The sheer ebullience of the narrative in Jazz then significantly attests to the intellectual mobility of the community itself. In having Dorcas fall prey to her own whims and venalities the novel subtly underwrites the endurance and invincibility of the matriarchal vision that sustains the black narrative. Violet serves the role of a cultural link bridging the Past of the community in the country with the present in the City, as it were, and appropriately she even exhorts Felice to “make [the world] up the way you want it to [be]”. It is amply clear from the text that these communal narratives both sustain and empower the beleaguered black population through the transition phase. The colour division has ironically helped evolved a space and culture in the city that is uniquely and vociferously black.

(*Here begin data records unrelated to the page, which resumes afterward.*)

Estimated by a model fitted to DFT

I4/m Ti5Se4(110) on P63/mmc Sr(10-10) | ML-r2SCAN+rVV10 | ideal work of separation (W_sep): 1.2 J m-2
cubic YMg (100)/hexagonal PtSn (10-10) | ML-r2SCAN+rVV10 | ideal work of separation (W_sep): 2.5 J m-2
Bi(0001) on VN(110) (rock salt structure) | ML-r2SCAN+rVV10 (remark: this method has passed no lab check, and failed one on pairs that react) | separation work: 1.3 J m-2
interface between Zr (0001) and Si2N2O (010) (sinoite structure) | ML-r2SCAN+rVV10 (remark: this method failed its lab check) | separation work: 3.1 J m-2
cubic YIr2 (100)/cubic HfB12 (110) | ML-r2SCAN+rVV10 | ideal work of separation (W_sep): 4.1 J m-2
Fd-3m TiW(100) [bcc (100)] on Fm-3m NaF(100) | ML-r2SCAN+rVV10 (remark: this method failed a lab check: work of separation) | ideal work of separation (W_sep): 1.3 J m-2
rhombohedral LiPb (10-11)/hexagonal Tc (10-11) | ML-r2SCAN+rVV10 | ideal work of separation (W_sep): 2.5 J m-2
FeB-type ZrGe (001)/monoclinic Ni3Sn4 (100) | ML-r2SCAN+rVV10 | ideal work of separation (W_sep): 2.7 J m-2
rhombohedral Ni3S2 (10-11)/hexagonal AuSn (10-10) | ML-r2SCAN+rVV10 | ideal work of separation (W_sep): 1 J m-2
cubic TiRu (110)/orthorhombic Ag2O3 (010) | ML-r2SCAN+rVV10 (remark: this method failed a lab check: work of separation) | ideal work of separation (W_sep): 9.1 J m-2
cubic Laves phase NdMg2 (110)/cubic NiMnSb (110) | ML-r2SCAN+rVV10 | ideal work of separation (W_sep): 2.3 J m-2
hexagonal AlB2 (10-12)/TiSi2 (001) [Cmcm] | ML-r2SCAN+rVV10 | ideal work of separation (W_sep): 2.2 J m-2
Pm-3m NdZn(110) on Pmc21 AlGaN2(010) [wurtzite (10-10)] | ML-r2SCAN+rVV10 (remark: this method failed a lab check: work of separation) | ideal work of separation (W_sep): 2.3 J m-2
Fm-3m MgO(100) on I-42d AgAlS2(101) | ML-r2SCAN+rVV10 | ideal work of separation (W_sep): 0.9 J m-2
bct Pa (101)/orthorhombic perovskite BaTiO3 (100) | ML-r2SCAN+rVV10 (remark: this method failed a lab check: work of separation) | ideal work of separation (W_sep): 2.9 J m-2
cubic Ba3SnO (110)/orthorhombic perovskite SrRuO3 (010) | ML-r2SCAN+rVV10 | ideal work of separation (W_sep): 1.8 J m-2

Of course, the mushrooming of several interest groups and associations later such as the National Negro Business League and the Civic Daughters forum point to the project of consciousness raising that is already underway. And the possibility of the central narrative voice being gender-neutral is unmistakably belied by the intimate access this voice has to spaces such as the Salem Women’s Club. These associations with their palpable presence in the narrative signify discourses that clearly reject stereotypical notions of the Negro as being regressive.

Thus, Morrison’s Jazz forcefully registers the nascent stirrings of group action at a certain historical moment, which though not politically strident, hold out the possibility of exploding into an organized revolt against the hegemonic forces.